Unless the state acts, the consumer will be the loser
In the 1990s, a broad swath of Americans--from corporation executives to low-wage workers--have embraced health maintenance organizations for the way they applied free-market incentives to health care. HMOs have generally been able to provide both affordability and quality care by rewarding doctors and nurses for efficiency.
Recent HMO mergers in California, however, threaten to undermine the competitive environment in which managed care has thrived. Last week, for example, Pacificare obtained tentative government approval to acquire its former rival, FHP, for $2.1 billion. If the deal is approved as expected by the state Department of Corporations early next month, it will mean that only three health care companies--Pacificare, Kaiser Permanente and Health Systems International--will cover 9 million of the 13 million Californians currently enrolled in HMOs (and more than half of the people covered by any form of managed care).

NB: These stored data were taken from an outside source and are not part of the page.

Relaxed structures: MgPd8

Films of MgPd8 with (100) faces were cut to different thicknesses. Each has the bulk's composition, and bare surfaces. Indices refer to the conventional cell of the ordered crystal (I4/mmm). On the cubic axes of the simpler crystal in which Mg and Pd aren't told apart, (100) is of the type {110}. The in-plane lattice was held at the bulk's, and all atoms relaxed.

The (100) surface of MgPd8 (I4/mmm), 4.1 Å film, relaxed in r2SCAN:
9
Lattice="3.895 0 0 0 8.3225 0 0 0 15.762" pbc="T T F"
Pd 0 0 6.558
Pd 0 2.785 6.568
Pd 0 5.538 6.568
Pd 1.948 1.366 7.881
Mg 1.948 4.161 7.881
Pd 1.948 6.956 7.881
Pd 0 0 9.204
Pd 0 2.785 9.194
Pd 0 5.538 9.194

The (100) surface of MgPd8 (I4/mmm), 4.1 Å film, relaxed in PBEsol:
9
Lattice="3.8753 0 0 0 8.251 0 0 0 15.762" pbc="T T F"
Pd 0 0 6.571
Pd 0 2.753 6.575
Pd 0 5.498 6.575
Pd 1.938 1.352 7.881
Mg 1.938 4.125 7.881
Pd 1.938 6.899 7.881
Pd 0 0 9.191
Pd 0 2.753 9.187
Pd 0 5.498 9.187

The (100) surface of MgPd8 (I4/mmm), 8.3 Å film, relaxed in r2SCAN:
18
Lattice="3.895 0 0 0 8.3225 0 0 0 19.8875" pbc="T T F"
Pd 0 2.779 6.533
Pd 0 5.543 6.533
Pd 0 0 6.595
Mg 1.948 4.161 7.784
Pd 1.948 1.385 7.875
Pd 1.948 6.937 7.875
Pd 0 2.78 9.214
Pd 0 5.543 9.214
Pd 0 0 9.32
Pd 1.948 4.161 10.567
Pd 1.948 1.381 10.673
Pd 1.948 6.941 10.673
Pd 0 2.776 12.012
Pd 0 5.546 12.012
Mg 0 0 12.104
Pd 1.948 4.161 13.293
Pd 1.948 1.382 13.354
Pd 1.948 6.941 13.354

The (100) surface of MgPd8 (I4/mmm), 8.3 Å film, relaxed in PBEsol:
18
Lattice="3.8753 0 0 0 8.251 0 0 0 19.8875" pbc="T T F"
Pd 0 0 6.614
Pd 0 2.747 6.563
Pd 0 5.504 6.563
Mg 1.938 4.125 7.803
Pd 1.938 1.369 7.887
Pd 1.938 6.882 7.887
Pd 0 2.751 9.23
Pd 0 5.499 9.23
Pd 0 0 9.313
Pd 1.938 4.125 10.574
Pd 1.938 1.374 10.657
Pd 1.938 6.877 10.657
Pd 0 2.757 12.001
Pd 0 5.494 12.001
Mg 0 0 12.084
Pd 1.938 1.378 13.325
Pd 1.938 4.125 13.273
Pd 1.938 6.873 13.325

The (100) surface of MgPd8 (I4/mmm), 12.4 Å film, relaxed in r2SCAN:
27
Lattice="3.895 0 0 0 8.3225 0 0 0 24.0129" pbc="T T F"
Pd 0 2.789 6.523
Pd 0 5.533 6.523
Pd 0 0 6.551
Pd 1.948 1.387 7.838
Mg 1.948 4.161 7.808
Pd 1.948 6.936 7.838
Pd 0 2.778 9.217
Pd 0 5.544 9.217
Pd 0 0 9.269
Pd 1.948 1.382 10.636
Pd 1.948 4.161 10.606
Pd 1.948 6.941 10.636
Mg 0 0 12.006
Pd 0 2.768 12.006
Pd 0 5.554 12.006
Pd 1.948 1.382 13.377
Pd 1.948 4.161 13.407
Pd 1.948 6.941 13.377
Pd 0 0 14.744
Pd 0 2.778 14.796
Pd 0 5.544 14.796
Pd 1.948 1.387 16.175
Mg 1.948 4.161 16.205
Pd 1.948 6.936 16.175
Pd 0 0 17.462
Pd 0 2.789 17.49
Pd 0 5.533 17.49

The (100) surface of MgPd8 (I4/mmm), 12.4 Å film, relaxed in PBEsol:
27
Lattice="3.8753 0 0 0 8.251 0 0 0 24.0129" pbc="T T F"
Pd 0 0 6.593
Pd 0 2.757 6.572
Pd 0 5.494 6.572
Mg 1.938 4.125 7.84
Pd 1.938 1.37 7.873
Pd 1.938 6.881 7.873
Pd 0 0 9.284
Pd 0 2.75 9.25
Pd 0 5.501 9.25
Pd 1.938 1.373 10.643
Pd 1.938 4.125 10.621
Pd 1.938 6.878 10.643
Mg 0 0 12.006
Pd 0 2.748 12.006
Pd 0 5.503 12.006
Pd 1.938 1.373 13.37
Pd 1.938 4.125 13.392
Pd 1.938 6.878 13.37
Pd 0 0 14.729
Pd 0 2.75 14.763
Pd 0 5.501 14.763
Pd 1.938 1.37 16.14
Pd 1.938 6.881 16.14
Mg 1.938 4.125 16.173
Pd 0 0 17.42
Pd 0 2.757 17.441
Pd 0 5.494 17.441

The (100) surface of MgPd8 (I4/mmm), 16.5 Å film, relaxed in r2SCAN:
36
Lattice="3.895 0 0 0 8.3225 0 0 0 28.1384" pbc="T T F"
Pd 0 0 6.531
Pd 0 2.787 6.5
Pd 0 5.535 6.5
Pd 1.948 1.387 7.822
Mg 1.948 4.161 7.781
Pd 1.948 6.935 7.822
Pd 0 2.776 9.197
Pd 0 5.547 9.197
Pd 0 0 9.258
Pd 1.948 1.379 10.621
Pd 1.948 4.161 10.571
Pd 1.948 6.943 10.621
Mg 0 0 12.014
Pd 0 2.764 11.979
Pd 0 5.558 11.979
Pd 1.948 1.381 13.376
Pd 1.948 4.161 13.366
Pd 1.948 6.941 13.376
Pd 0 0 14.772
Pd 0 2.78 14.762
Pd 0 5.543 14.762
Mg 1.948 4.161 16.125
Pd 1.948 1.397 16.159
Pd 1.948 6.926 16.159
Pd 0 2.782 17.517
Pd 0 5.541 17.517
Pd 0 0 17.568
Pd 1.948 1.386 18.941
Pd 1.948 4.161 18.88
Pd 1.948 6.937 18.941
Pd 0 2.774 20.316
Pd 0 5.548 20.316
Mg 0 0 20.357
Pd 1.948 1.374 21.638
Pd 1.948 4.161 21.607
Pd 1.948 6.948 21.638

The (100) surface of MgPd8 (I4/mmm), 16.5 Å film, relaxed in PBEsol:
36
Lattice="3.8753 0 0 0 8.251 0 0 0 28.1384" pbc="T T F"
Pd 0 0 6.594
Pd 0 2.754 6.57
Pd 0 5.497 6.57
Mg 1.938 4.125 7.833
Pd 1.938 1.37 7.874
Pd 1.938 6.881 7.874
Pd 0 2.748 9.249
Pd 0 5.503 9.249
Pd 0 0 9.292
Pd 1.938 1.372 10.646
Pd 1.938 4.125 10.607
Pd 1.938 6.879 10.646
Mg 0 0 12.029
Pd 0 2.745 11.999
Pd 0 5.506 11.999
Pd 1.938 1.374 13.387
Pd 1.938 4.125 13.372
Pd 1.938 6.877 13.387
Pd 0 0 14.766
Pd 0 2.752 14.751
Pd 0 5.499 14.751
Pd 1.938 1.381 16.14
Mg 1.938 4.125 16.11
Pd 1.938 6.87 16.14
Pd 0 0 17.532
Pd 0 2.754 17.492
Pd 0 5.497 17.492
Pd 1.938 4.125 18.846
Pd 1.938 1.378 18.889
Pd 1.938 6.873 18.889
Mg 0 0 20.305
Pd 0 2.756 20.265
Pd 0 5.495 20.265
Pd 1.938 4.125 21.544
Pd 1.938 1.372 21.569
Pd 1.938 6.879 21.569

Lest consumers be harmed economically by such concentration, regulators and the state Legislature should take two important steps:
* Install greater distance between the Department of Corporations and the industry it regulates. Otherwise, the agency risks losing public credibility. Last August, for instance, Corporations Commissioner Keith P. Bishop allowed a group dominated by industry representatives to evaluate many of the state’s managed care plans, to the horror of consumer health groups. Unless Bishop sharpens the department’s fuzzy oversight, its role as the state’s HMO regulator might be permanently damaged.
Last year state Sen. Steve Peace (D-El Cajon) introduced a bill to move HMO oversight from the Corporations Department to the state Insurance Commission. And next month state Sen. Herschel Rosenthal (D-Los Angeles) is expected to introduce a bill to move HMO oversight to the state Department of Consumer Affairs.
* Better publicize the Department of Corporation’s toll-free number for registering complaints against HMOs. On Tuesday the Corporations Department fined 43 HMOs for failing to inform their members about the state hotline. The action was appropriate, for the department has copious evidence that the HMOs violated a state law requiring them to display the number in contracts, complaint forms and “written responses to grievances and complaints.”
The agency could also do a better job of publicizing itself. According to a 1995 Times poll, only 1% of California HMO members knew that the Department of Corporations regulated their plan.
In last November’s elections, Californians voted down Proposition 216, a ballot initiative that would have created a big government bureaucracy to oversee HMOs. By making small government work, whether by way of the current regulators, the Insurance Commission or a consumer protection agency, legislators can prove the voters right.